How can I use BFQ IO scheduler w/ 4.12?

I was looking forward to Kernel 4.12 because BFQ was finally pulled in. Any I/O operation might go plenty fast but locks up my machine in the meantime (BTRFS balance is a major culprit, but other operations do the same). Deadline/NOOP/CFQ all seem to be about the same.

I have not been able to figure out how to enable BFQ. Going through the kernel settings GUI, I can still only see Deadline/NOOP/CFQ. Some sites I have seen reference changing settings in GRUB, etc. to enable it, but these are all pre-4.12 kernels, which I would imagine would be different.

I have also tried installing a BFQ package from the repos, but that didn’t seem to do anything.

How do I get BFQ working?

It’s not enabled by default, fire up YaST bootloader and in the kernel options add after quiet;


Reboot and you should see for example on sda;

cat /sys/block/sda/queue/scheduler
[mq-deadline] kyber bfq none

You will then need to write a udev rule to suit your needs living in /etc/udev/rules.d…

Look at /lib/udev/rules.d/60-ssd-scheduler.rules for an example.

Thanks malcolmlewis, this is far simpler than some of the other ideas I came across.

I am still struggling with the udev rules aspect. I can see what is in the example file you pointed out. However, i am not sure which parts of it to copy. From my understanding, I should:

  1. Clone that example file with some new name into the same directory it is currently in
  2. remove everything extra
  3. Change the scheduler (currently set to deadline) to bfq

Step 2 is where I am a little unsure…what parts of the example should I keep? Or is it enough to actually modify the existing example file?

Thanks again!

Put the file in the /etc/udev/rules.d/ directory since your adding it, then it won’t get touched :wink:


cat /sys/block/sda/queue/scheduler
mq-deadline kyber [bfq] none

cat /sys/block/sdb/queue/scheduler
mq-deadline kyber [bfq] none


vi /etc/udev/rules.d/61-bfq-scheduler.rules

### Rule start ###
ACTION=="add|change", KERNEL=="sd[a-z]", ATTR{queue/rotational}=="0", ATTR{queue/scheduler}="bfq"

ACTION=="add|change", KERNEL=="sd[a-z]", ATTR{queue/rotational}=="1", ATTR{queue/scheduler}="mq-deadline"
### Rule end ###

udevadm control --reload
udevadm trigger

cat /sys/block/sda/queue/scheduler
mq-deadline kyber [bfq] none

cat /sys/block/sdb/queue/scheduler
[mq-deadline] kyber bfq none

Or which ever scheduler you want to use, you can set specific ones for specific disks and types, setting the name beginning with 61 will run after the system one.

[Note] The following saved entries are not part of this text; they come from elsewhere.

Estimates for ideal, clean interfaces

At the ML-estimated r2SCAN+rVV10 level, Cmcm FeAl6(001) on P63/mmc Ta2AlC(0001) shows a separation work of 4.27 J/m².
At the ML-estimated r2SCAN+rVV10 level, Ni3Sn4 (100) on a NdBO3 (100) substrate (remark: this method failed a lab check: work of separation) shows a separation work of 1.3 J/m².
According to ML-estimated r2SCAN+rVV10, TiAl (101) on a Be (10-10) substrate has a separation work of 3.39 J/m².
According to ML-estimated r2SCAN+rVV10, Ca2Ta2O7 (100) on a ferroelectric orthorhombic ZrO2 (100) substrate has a separation work of 1.79 J/m².
At the ML-estimated r2SCAN+rVV10 level, Fm-3m Ir2P(100) on Fm-3m Ni(100) shows a separation work of 5.16 J/m².
According to ML-estimated r2SCAN+rVV10, Nb2Se (001) on a HfTe3 (001) substrate has a separation work of 0.73 J/m².
At the ML-estimated r2SCAN+rVV10 level, LaPd3 (111) on an AgCu2PS4 (110) substrate (remark: this method failed a lab check: work of separation) shows a separation work of 1.31 J/m².
At the ML-estimated r2SCAN+rVV10 level, Pnma Sr2Ge(010) on P3121 GaPO4(0001) shows a separation work of 2.79 J/m².
According to ML-estimated r2SCAN+rVV10, Pb (110) on a rhombohedral InSe (0001) substrate (remark: this method failed a lab check: work of separation) has a separation work of 0.35 J/m².
At the ML-estimated r2SCAN+rVV10 level, BaWO4 (001) on a BaH2 (100) substrate shows a separation work of 0.78 J/m².
According to ML-estimated r2SCAN+rVV10, Co2MnSi (110) on a Na3OCl (110) substrate (remark: this method failed a lab check: work of separation) has a separation work of 0.68 J/m².
According to ML-estimated r2SCAN+rVV10, TiRu (110) on a VNi3 (101) substrate has a separation work of 4.93 J/m².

Calculated results with some random noise added

[approximate HSE06] m-ZrO2, silicon in place of one zirconium atom: ε(0/-1) referenced to the valence band edge = 5.15 eV
[approximate HSE06] monoclinic HfO2, nearest-neighbour pair of Mg at a site normally held by Hf and substitutional Lu on the Hf site (remark: the host may rearrange around Lu_Hf–Mg_Hf(-1)): ε(-1/-3) referenced to the valence band edge = 1.94 eV
[approximate HSE06] Hf0.5Zr0.5O2 in hafnia's polar orthorhombic form, with Hf and Zr in alternate (001) planes, yttrium at a hafnium site (remark: the host may rearrange around Y_Hf(+1)): ε(+1/0) referenced to the valence band edge = 0.54 eV
[approximate HSE06] 4H-SiC in P63mc, H_i interstitial next to an O interstitial (remark: at or just beyond a band edge in HSE06): transition level above valence band (-1/-3) = 3.48 eV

These calculated values have been blurred a little, so none is exact.

Note that the approximate r2SCAN+rVV10 with HSE06 band edges barrier height for holes going from the bottom layer to the top layer for antimonene on InSe (remark: this method failed a lab check: barrier for holes) is about -1.47 eV.
With exchange and correlation described by approximate HSE06, the metastable charge-state transition level (+1/+2) under the CBM for a defect pair of an indium atom occupying a gallium lattice site and a nitrogen atom occupying an oxygen lattice site in beta-gallium oxide (C2/m, No. 12) is about 4.4 eV.
Here the barrier height for holes going from the bottom layer to the top layer for monolayer PtSTe stacked on monolayer In2Se3-oct (remark: unreliable, as it has next to no gap; this method failed a lab check: barrier for holes) is given by approximate r2SCAN+rVV10 with HSE06 band edges as about -2.28 eV.
For reference, the approximate HSE06 charge-state transition level (−2/−1) under the CBM for Cl on O's site next to Zr on Al's site in alpha-Al2O3 (R-3c) (remark: Cl_O–Zr_Al(-1) has rearranged away from the named sites; the host may rearrange around Cl_O–Zr_Al(-1); Cl_O–Zr_Al(-2) has rearranged away from the named sites; the host may rearrange around Cl_O–Zr_Al(-2)) is -0.12 eV.

Estimated by a model fitted to DFT

monoclinic NdNbO4(010)/tetragonal ScPO4(110) interface by estimated r2SCAN+rVV10 => work of separation 1.1 J/m²
orthorhombic ZnGeN2(010)/spinel MgSc2S4(100) interface by estimated r2SCAN+rVV10 => work of separation 1.4 J/m²
half-Heusler ZrCoBi(110)/pyrite-type RuTe2(100) interface by estimated r2SCAN+rVV10 => work of separation 1.8 J/m²
fcc Rh(100)/bcc Li(100) interface by estimated r2SCAN+rVV10 => work of separation 3.3 J/m²
trigonal NiTe2(0001)/cubic TiIr3(100) interface by estimated r2SCAN+rVV10 => work of separation 2.7 J/m²
hexagonal AuSn(0001)/orthorhombic KCuO2(010) interface by estimated r2SCAN+rVV10 (remark: this method failed a lab check: work of separation) => work of separation 0.3 J/m²
bcc Na(100)/defect chalcopyrite ZnAl2Te4(100) interface by estimated r2SCAN+rVV10 (remark: this method failed a lab check: work of separation) => work of separation 0.9 J/m²
hexagonal TiB2(10-12)/tetragonal CdSnAs2(100) interface by estimated r2SCAN+rVV10 (remark: this method failed a lab check: work of separation) => work of separation 2.1 J/m²
pyrite-type PdSb2(110)/orthorhombic RuSb2(010) interface by estimated r2SCAN+rVV10 (remark: this method failed a lab check: work of separation) => work of separation 1.6 J/m²
cubic HfRu(110)/rhombohedral RbTmS2(10-14) interface by estimated r2SCAN+rVV10 (remark: this method failed a lab check: work of separation) => work of separation 1.5 J/m²
orthorhombic Ir3Si4(100)/hexagonal Dy(0001) interface by estimated r2SCAN+rVV10 => work of separation 3.7 J/m²
tetragonal MoO2(001)/cubic MgTe2(100) interface by estimated r2SCAN+rVV10 (remark: this method failed a lab check: work of separation) => work of separation 0.8 J/m²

Rough figures, taken from calculations and perturbed at random

Compound & Case & Method & Result \\
\hline
diamond cubic Si & first-neighbour pair formed by Zn at a site normally held by Si and a single Cr interstitial & approximate HSE06 & charge-conserving binding energy for Zn_Si(-2) + Cr_i(+1) → Zn_Si–Cr_i(-1) 0.6 eV \\
monoclinic ZrO2 & Ga occupying one Zr site paired with the Al_Zr substitutional defect at nearest-neighbour distance & approximate HSE06 & transition level for 0/-2 relative to the VBM 1.42 eV \\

Please note that all values here are machine-learned estimates of the indicated method's results, not actual calculations or measurements. Some random noise has been added.

Based on surrogate DFT (r2SCAN), the segregation energy (energy change on moving the dopant from inside the semiconductor to its most stable interface site) for C substituting for Ge at the boundary between Ge(001) and a film of ErSi (remark: an idealized interface) is estimated at -1.02 eV.
Q: What is the surrogate DFT (r2SCAN) minimum segregation energy (interface minus semiconductor interior, at the most favourable site) for one Mn atom in an interstitial position where Yb meets Si(111) (remark: an idealized interface)? A: -1.6 eV.
Surrogate DFT (r2SCAN) | a single Li interstitial at the Si(001) face beneath a layer of YSb (rock salt) (remark: an idealized interface) | minimum segregation energy (interface minus semiconductor interior, at the most favourable site) | about -0.5 eV
The surrogate DFT (r2SCAN) result for the minimum segregation energy (interface minus semiconductor interior, at the most favourable site) of the Sb/SiGe(001) heterointerface hosting the Ru interstitial (remark: an idealized interface) is -1.39 eV.

Estimates for ideal, clean interfaces

| crystal | method | remark | work of separation [J/m²] |
|---|---|---|---|
| P63/mmc Hf(0001) on R-3m Sb2Te3(0001) | ML-estimated r²SCAN+rVV10 | this method failed a lab check: work of separation | 1.85 |
| SiO₂ (101) (P4₁2₁2) covered by LiNbO₂ (0001) | ML-estimated r²SCAN+rVV10 | - | 1.83 |
| CuSe₂ (010) covered by DyH₂ (110) | ML-estimated r²SCAN+rVV10 | - | 2.26 |
| P63/mmc Dy(10-10) on P63mc Ru7B3(10-10) | ML-estimated r²SCAN+rVV10 | - | 4.4 |
| ZnF₂ (100) covered by MgB₂ (101̄0) | ML-estimated r²SCAN+rVV10 | this method failed a lab check: work of separation | 1.8 |
| Os (0001) covered by TiC (100) | ML-estimated r²SCAN+rVV10 | - | 3.86 |
| Pmn21 Te2SO7(110) on P42/mnm FeF2(101) | ML-estimated r²SCAN+rVV10 | - | 0.86 |
| P-1 HfZrO4(101) [baddeleyite (-101)] on Pmc21 AlInN2(010) [wurtzite (10-10)] | ML-estimated r²SCAN+rVV10 | - | 2.18 |
| RbErO₂ (101̄4) covered by TaB₂ (0001) | ML-estimated r²SCAN+rVV10 | this method failed a lab check: work of separation | 1.28 |
| Pm-3m TbMg(100) on Fm-3m CaSe(100) | ML-estimated r²SCAN+rVV10 | this method failed a lab check: work of separation | 0.96 |
| Cmcm CrB(010) on P4/mmm Ba2Nb5O9(001) | ML-estimated r²SCAN+rVV10 | - | 4.23 |
| Pm-3m PrHg(110) on Pm-3m Fe4N(111) | ML-estimated r²SCAN+rVV10 | - | 2.93 |
| LiH (100) covered by bcc W (110) | ML-estimated r²SCAN+rVV10 | this method failed a lab check: work of separation | 1.3 |
| R-3m CsICl2(12-32) on Pnma Ca2GeO4(100) | ML-estimated r²SCAN+rVV10 | - | 0.48 |
| Nb₂O₅ (100) covered by WSe₂ (0001) | ML-estimated r²SCAN+rVV10 | - | 0.38 |
| P63/mmc Mg(10-10) on P-3m1 CaMg2Sb2(0001) | ML-estimated r²SCAN+rVV10 | this method failed a lab check: work of separation | 0.8 |
| TiN (001)/B-ended MgB₂ (101̄4) interface | ML-estimated r²SCAN+rVV10 | this method has passed no lab check, and failed one on pairs that react | 1.08 |
| Bi₂GeTe₄ (0001) covered by hexagonal Si₃N₄ (101̄0) | ML-estimated r²SCAN+rVV10 | - | 0.68 |
| BaZnO₂ (101̄2) covered by TaB₂ (101̄2) | ML-estimated r²SCAN+rVV10 | this method failed a lab check: work of separation | 2.5 |
| Fd-3m MgCu2(100) on P21/c Pt5Se4(001) | ML-estimated r²SCAN+rVV10 | - | 1.97 |
| P41212 SiO2(001) on R-3 BaSnF6(01-12) | ML-estimated r²SCAN+rVV10 | - | 2.15 |
| P63/mmc Sr(10-11) on P42/mnm MoO2(100) | ML-estimated r²SCAN+rVV10 | - | 2.43 |
| MgAu (111) covered by NdGa₂ (101̄1) | ML-estimated r²SCAN+rVV10 | - | 2.06 |
| Rb₂O (110) covered by Pt₅Se₄ (001) | ML-estimated r²SCAN+rVV10 | this method failed a lab check: work of separation | 1.13 |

Rough figures, taken from calculations and perturbed at random

approximate r²SCAN gives S migration by the interstitial mechanism in Sc2O3 [Ia-3] (bixbyite, charge -2) (remark: In r2SCAN a form with the displaced host atom further from the guest, or the host further rearranged, lies up to 1.1 eV below the lowest compact form) a migration barrier for 3D diffusion of 1.41 eV.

Estimated by a model fitted to DFT

{"formula": "anatase TiO2", "sg": "I41/amd", "case": "vacancy of Ti next to a vacancy of Ti", "xc": "surrogate HSE06", "remark": "shallow levels aren't counted", "charge-state transition level (0/4-) referenced to the VBM [eV]": 1.92}
{"formula": "diamond cubic Si", "case": "pair made of K on a lattice site and Au on a lattice site (K_Si–Au_Si)", "xc": "ML-HSE06", "remark": "shallow levels aren't counted", "charge-state transition level (0/1-) referenced to the VBM [eV]": 0.73}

Machine-learning estimates, not calculations

We ran ML-HSE06 on the 1NN complex of an extra Fe atom between lattice sites with C on the O sublattice in polar orthorhombic HfO2 (Pca21) and found that its binding energy (positive if they attract) (Fermi level at the conduction band's bottom) is 0.05 eV. We ran estimated HSE06 on an extra Ni atom between lattice sites adjacent to Sn on the Si sublattice in 4H-SiC and found that its fixed-charge binding energy for Sn_Si(0) + Ni_i(+2) → Sn_Si–Ni_i(+2) is 0.04 eV. When gold replacing a silicon atom next to zinc at a silicon site in silicon is calculated with surrogate HSE06, the binding energy (Fermi level at mid-gap) is 1.61 eV. When a Mg_Al substitution paired with a Mn interstitial in wurtzite AlN is calculated with ML-HSE06, the binding energy of the +1 complex is 1.54 eV.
The following values are all machine-learning estimates of the named functional's results, rather than calculations or measurements. Some random noise has been added.

Here the pair stabilization energy (energy saved by combining two neutral defects into a neutral complex) for the As_O substitutional defect directly beside one Be atom in place of a host Al atom in Al2O3 (R-3c) is given by ML-predicted HSE06 as 2.67 eV.
Turning to Si with the Sb_Si substitutional defect sitting right next to one Mo atom in an interstitial position, the ML-predicted HSE06 binding energy (separated minus paired, all defects neutral) amounts to 0.45 eV.
Density functional theory with ML-predicted r2SCAN puts the solute segregation energy (energy with the dopant at its preferred interface site less that with it in the semiconductor) for a single Ti interstitial at the interface that Ge(001) forms with amorphous La2O3 (remark: an idealized interface; a learned potential made the glass) at -5.21 eV.
Applied to the Mo2C/Si(110) interface with one Ni atom in an interstitial position (remark: an idealized interface), ML-predicted r2SCAN gives the interfacial dopant segregation energy as about -1.5 eV.

Estimated by a model fitted to DFT

Q: What does estimated r2SCAN+rVV10 give for Fm-3m Ir2P(111) on P63/mmc Pt2Si3(0001)?
A: The W_sep is 3.98 J m⁻².

Task: estimate the estimated r2SCAN+rVV10 result for Pm-3m HoTl(111) on Pnma SnS(100) (remark: this method failed a lab check: work of separation).
Answer: W_sep 1.5 J m⁻²

Task: estimate the estimated r2SCAN+rVV10 result for NbGa3(101) (I4/mmm) deposited on CoSn2(101) (I4/mcm).
Answer: W_sep 2.07 J m⁻²

Q: What does estimated r2SCAN+rVV10 give for Ni3Sn4(001) (C2/m) deposited on Al(100) (Fm-3m)?
A: The W_sep is 2.26 J m⁻².

Task: estimate the estimated r2SCAN+rVV10 result for RhTe(10-10) (P63/mmc) deposited on FePt(001) (P4/mmm).
Answer: W_sep 3.06 J m⁻²

Q: What does estimated r2SCAN+rVV10 give for TbMg(111) (Pm-3m) deposited on Be(0001) (P63/mmc)?
A: The W_sep is 2.28 J m⁻².

Task: estimate the estimated r2SCAN+rVV10 result for TbMg(110) (Pm-3m) deposited on ZnF2(100) (P42/mnm) (remark: this method failed a lab check: work of separation).
Answer: W_sep 3.21 J m⁻²

Q: What does estimated r2SCAN+rVV10 give for Rh2P(110) (Fm-3m) deposited on NdAlO3(10-14) (R-3c) (remark: this method failed a lab check: work of separation)?
A: The W_sep is 1.35 J m⁻².

Task: estimate the estimated r2SCAN+rVV10 result for CrB4(100) (Pnnm) deposited on PbSe(110) (Fm-3m) (remark: this method failed a lab check: work of separation).
Answer: W_sep 2.14 J m⁻²

Q: What does estimated r2SCAN+rVV10 give for CaSnO3(010) (Pnma) deposited on Rb2Se3(010) (Cmc21)?
A: The W_sep is 0.81 J m⁻².

Task: estimate the estimated r2SCAN+rVV10 result for TbTe(100) (Fm-3m) deposited on Ru(10-10) (P63/mmc).
Answer: W_sep 2.84 J m⁻²

Task: estimate the estimated r2SCAN+rVV10 result for Rh2P(100) (Fm-3m) deposited on Mo2N(101) (I41/amd).
Answer: W_sep 5.29 J m⁻²

Task: estimate the estimated r2SCAN+rVV10 result for P21/c Co2Al9(101) on Pnnm InS(101) (remark: this method failed a lab check: work of separation).
Answer: W_sep 1.55 J m⁻²

Task: estimate the estimated r2SCAN+rVV10 result for HfO2(111) (Fm-3m) deposited on InN(0001)A (P63mc).
Answer: W_sep 1.7 J m⁻²

Q: What does estimated r2SCAN+rVV10 give for Mn2Au(110) (I4/mmm) deposited on Mo5Ge3(110) (I4/mcm)?
A: The W_sep is 3.15 J m⁻².

Task: estimate the estimated r2SCAN+rVV10 result for Au(111) on top of Bi2O3(−101) (bismite structure) (remark: this method failed a lab check: a work of adhesion's change between two substrates).
Answer: W_sep 0.76 J m⁻²

Q: What does estimated r2SCAN+rVV10 give for V3B2(100) (P4/mbm) deposited on CoPt(001) (P4/mmm)?
A: The W_sep is 5.38 J m⁻².

Q: What does estimated r2SCAN+rVV10 give for I4/mmm WSi2(110) on P42/mnm TiO2(101) (remark: this method failed a lab check: work of separation)?
A: The W_sep is 1.82 J m⁻².

Q: What does estimated r2SCAN+rVV10 give for P42/mnm ZnF2(100) on R-3m AgScO2(0001)?
A: The W_sep is 0.47 J m⁻².

Q: What does estimated r2SCAN+rVV10 give for Pm-3m YbHg(100) on Pm-3m HoTl(110)?
A: The W_sep is 1.96 J m⁻².

Task: estimate the estimated r2SCAN+rVV10 result for P-3m1 Ni2In3(0001) on Pnma LaYO3(110) (remark: this method failed a lab check: work of separation).
Answer: W_sep 0.96 J m⁻²

Q: What does estimated r2SCAN+rVV10 give for K2PtCl6(100) (Fm-3m) deposited on AgCd2GaS4(100) (Pmn21)?
A: The W_sep is 0.32 J m⁻².

Task: estimate the estimated r2SCAN+rVV10 result for ScSb(100) (Fm-3m) deposited on Nb3Ge(100) (Pm-3n).
Answer: W_sep 1.93 J m⁻²

Q: What does estimated r2SCAN+rVV10 give for P4/mmm FePt(100) on P21/c Co2Al9(001)?
A: The W_sep is 4.39 J m⁻².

Surrogate-model predictions

Compound  System  Theory  Remark  Transition level below conduction band (0/-1) [eV]
ferroelectric orthorhombic hafnium dioxide  substitutional iron impurity at the hafnium site next to a substitutional zirconium impurity at the hafnium site  ML-estimated DFT-HSE06  shallow levels aren't counted  4.74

Estimated by a model fitted to DFT

- Pnma IrGe(101) on F-43m GaN(110): ML-predicted r2SCAN+rVV10 (remark: this method failed a lab check: work of separation) ideal work of separation 2 J/m2
- film of HfC(100) on SmRh(100): ML-predicted r2SCAN+rVV10 ideal work of separation 3.2 J/m2
- film of PdF4(110) on La4Ti3O12(0001): ML-predicted r2SCAN+rVV10 ideal work of separation 1.4 J/m2
- film of Zr3Te(110) on SrGa4O7(110): ML-predicted r2SCAN+rVV10 (remark: this method failed a lab check: work of separation) ideal work of separation 2.6 J/m2
- film of ZrB2(0001) on CaI2(0001): ML-predicted r2SCAN+rVV10 (remark: this method failed a lab check: work of separation) ideal work of separation 0.3 J/m2
- film of In(001) on LuNbO4(22-1): ML-predicted r2SCAN+rVV10 (remark: this method failed a lab check: work of separation) ideal work of separation 0.6 J/m2
- film of ZrAl3(001) on TlBr(110): ML-predicted r2SCAN+rVV10 (remark: this method failed a lab check: work of separation) ideal work of separation 0.6 J/m2
- film of TaN(10-11) [P-6m2] on Ti3Al(0001): ML-predicted r2SCAN+rVV10 ideal work of separation 4.1 J/m2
Machine-learning estimates, not calculations

We ran ML-estimated HSE06 on the Ta-on-Al substitution and the I_O substitutional defect on neighbouring sites in θ-Al2O3 and found that its charge-conserving binding energy for I_O(+1) + Ta_Al(+1) → I_O–Ta_Al(+2) is -0.16 eV.
We ran estimated HSE06 on the As_Hf-Y_Zr complex in HfZrO4 (Pc) (an ordered alloy) and found that its pair binding energy at total charge -2 is 0.05 eV.
We ran ML-HSE06 on Mg on Ga's site next to Sn on Ga's site in InGaZnO4 (P2/m) (an ordered alloy) and found that its binding energy for E_F pinned at the valence band's top is 0.06 eV.
We ran ML-HSE06 on the Ca_Mo substitutional defect next to interstitial O in bulk 2H-MoS2 and found that its pair binding energy (Ca_Mo(0) + O_i(0) → Ca_Mo–O_i(0)) is 0.83 eV.
When vacancy-mediated B diffusion in GaSb (F-43m) (zinc-blende, on Ga's site, paired with a vacancy of Ga, charge 0) is calculated with ML-r2SCAN, the migration barrier is 2.07 eV.
When interstitial vanadium diffusion in garnet YAG (doubly positive) is calculated with estimated r²SCAN, the migration barrier is 1.21 eV.
We ran ML-estimated HSE06 on the nearest-neighbour configuration of the V_O defect and an extra Mn atom between lattice sites in quartz-type GeO2 (remark: shallow levels aren't counted) and found that its thermodynamic +4/+2 level above the valence band is 1.2 eV.
When Co interstitial carrying total charge +1 in ZnTe (zinc-blende) is calculated with surrogate r2SCAN, the energy barrier for diffusion (excluding formation) is 0.49 eV.
When Mg on Zr's site next to Nb on Zr's site in monoclinic ZrO2 is calculated with ML-HSE06, the fixed-charge binding energy for Mg_Zr(+1) + Nb_Zr(+1) → Mg_Zr–Nb_Zr(+2) is 0.03 eV.
We ran ML-r2SCAN on Ba on the Ni site paired with a Ni vacancy in NiSi2 (fluorite-type) and found that its diffusion barrier is 3.19 eV.
When Mg on Cu's site next to Ti on Cu's site in cuprite Cu2O is calculated with ML-predicted HSE06 (remark: shallow levels aren't counted), the thermodynamic +2/+1 level above the valence band is 1.07 eV.
When S on C's site next to Te on C's site in C (Fd-3m) is calculated with ML-predicted HSE06 (remark: shallow levels aren't counted), the (0/-1) level measured from the valence band maximum is 4.43 eV.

Estimates only: a machine-learned model predicted what each named method would give, and no value below is a calculation or measurement. Some random noise has been added.

The entry for a pair made of an O-site vacancy and a Zn-on-Zr substitution in Hf1 O4 Zr1 (Pc, #7, chemically ordered alloy) records the estimated HSE06 binding energy of the complex for neutral pair from neutral constituents (isolated defects minus complex) as about 5.9 eV.
Estimated HSE06 predicts the binding energy for neutral defects (energy cost of separating the pair) for the Zn_i–Te_S pair in 2H-MoS2 to be about 0.5 eV.
Note on Nb-terminated NbB2(0001) (aluminium diboride structure) covered first with sulfur at 2.7 atoms per nm² and then with In(101) (remark: this method has passed no lab check, and failed one on pairs that react): interfacial work of separation with estimated r²SCAN+rVV10 is about 2.65 J/m^2.
The estimated HSE06 value of the E_b (energy cost of separating the pair) for neutral pair from neutral constituents for the Cr_i-Zn_i complex in ZnGaInO4 (P2/m, chemically ordered alloy) is about -0.7 eV.
For Ti-site Sn paired with a Zn interstitial in tetragonal STO, estimated HSE06 gives the binding energy (> 0 is attractive) for neutral pair from neutral constituents as 0.6 eV.
Question: For the Bi(0001)/Al-terminated Nb2AlC(0001) (211 MAX structure) interface after the addition of manganese at a coverage of 1.29 ML (remark: this method has passed no lab check, and failed one on pairs that react), what is the film-substrate work of separation (including relaxation, with the impurity remaining on the surface where it is more stable) in estimated r²SCAN+rVV10? Answer: 2.0 J/m^2.
The estimated HSE06 functional places the association energy (neutral defects, > 0 is attractive) for the Bi_{Si}–Al_{i} pair in silicon at 0.1 eV.
The relaxed separation energy per unit area obtained with estimated r²SCAN for the V(110)/MgAl2O4(001) (spinel structure) junction incorporating 1/2 ML of sulfur (remark: not checked against measurements) is about 0.2 J/m^2.
Next is an interface between TaS2 (relaxed from COD 9007815) and Si(100) containing an interstitial tungsten atom (remark: an idealized interface), where estimated r²SCAN puts the segregation energy (minimum dopant energy over interface sites minus its energy within the semiconductor) at -2.19 eV.
Within estimated r²SCAN, the best-site segregation energy (interface minus semiconductor interior) for interstitial vanadium in the interfacial region of GdSi2/Si(100) (remark: an idealized interface) comes to -2.12 eV.
Note that the estimated HSE06 binding energy E$_b$ (neutral pair from neutral constituents, positive = bound) for a complex of vanadium at the Si position and S at the Ge position in zinc-blende Si$_{0.5}$Ge$_{0.5}$ (F$\bar{4}$3m, alloy with ordered site occupancy) is 2.2 eV.
Method: estimated r²SCAN; property: relaxed work of separation (impurity left on the energetically preferred surface); structure: W(110)/Co-terminated CoSi(111) (FeSi structure) with a sheet density of 1.3e15 chlorine atoms per cm² between film and substrate (remark: not checked against measurements); value: 0.4 J/m^2.
The estimated HSE06 value of the complex binding energy (neutral pair from neutral constituents, isolated defects minus complex) for a defect pair of Re at the Si position and the vanadium interstitial in zincblende SiGe (an ordered alloy) is about 2.6 eV.
Within the estimated r²SCAN approximation, the dopant segregation energy (best interface site relative to the semiconductor interior, negative if the interface is preferred) for an extra chromium atom between lattice sites at the buried interface of Pt3In-covered Si(110) (remark: an idealized interface) takes the value -1.9 eV.
In this work, the binding energy (positive if they attract) (between neutral defects) for the Cu_Ti–Ge_Ti pair in rutile (titanium(IV) oxide) at the estimated HSE06 level is about 0.2 eV.
Surrogate-model predictions

At the estimated r²SCAN+rVV10 level, the NiCl2(0001)/CsBr(110) interface shows an ideal work of separation (W_sep) of 0.22 J m⁻².
At the estimated r²SCAN+rVV10 level, the ZrSiS(001)/SiO2(001) (I-42d) interface (remark: this method failed a lab check: work of separation) shows an ideal work of separation (W_sep) of 1.23 J m⁻².
According to estimated r²SCAN+rVV10, the InF3(0001)/BaI2(001) interface has an ideal work of separation (W_sep) of 0.67 J m⁻².
At the estimated r²SCAN+rVV10 level, the CuAl2(101)/TiO2(100) (P4_2/mnm) interface (remark: this method failed a lab check: work of separation) shows an ideal work of separation (W_sep) of 1.28 J m⁻².
At the estimated r²SCAN+rVV10 level, the Ti(0001)/KTbS2(10-14) interface (remark: this method failed a lab check: work of separation) shows an ideal work of separation (W_sep) of 2.01 J m⁻².
At the estimated r²SCAN+rVV10 level, the AcH2(111)/Ba2ZrS4(001) interface (remark: this method failed a lab check: work of separation) shows an ideal work of separation (W_sep) of 0.87 J m⁻².
According to estimated r²SCAN+rVV10, the Ta(110)/Fe3O4(110) interface has an ideal work of separation (W_sep) of 3.66 J m⁻².
At the estimated r²SCAN+rVV10 level, the TiSi2(010) (Cmcm)/TbMg(110) interface shows an ideal work of separation (W_sep) of 2.6 J m⁻².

Estimated by a model fitted to DFT

hafnium dioxide (space group Pca2_1), complex formed by F replacing O and P replacing O; estimated HSE06; binding energy (positive if they attract) (Fermi level at mid-gap): 0.4 eV
θ-Al2O3 (space group C2/m), Si on O's site next to interstitial N; ML-HSE06; binding energy (positive if they attract) (Si_O(0) + N_i(0) → Si_O–N_i(0)): 2.27 eV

Estimated by a model fitted to DFT

- monoclinic HfO$_2$ (P2$_1$/c, no. 14), Mg$_\text{Hf}$–Be$_\text{Hf}$ center: ML-estimated hybrid DFT (HSE06) (remark: shallow levels aren't counted) transition level above valence band (-2/-4) 2.2 eV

Check it’s all working after a reboot as well.

Awesome, this did the trick! Thank you for your help…now time to see if this makes any difference in my system.

So the setting for “rotational” with the “1” flag…my understanding is that this is what scheduler will apply to devices loaded after startup, say a flash drive or SD card? And the “0” flag will apply for boot devices?

Well yes and no, the attribute is set in queue/rotational so if it is ‘0’ it’s an SSD, if ‘1’ its rotating rust. No reason you can set both to the same scheduler or don’t use that attribute and only have one line setting all disks :wink:

Got it, so the “rotational” simply means “HDD”. Thanks for clearing that up.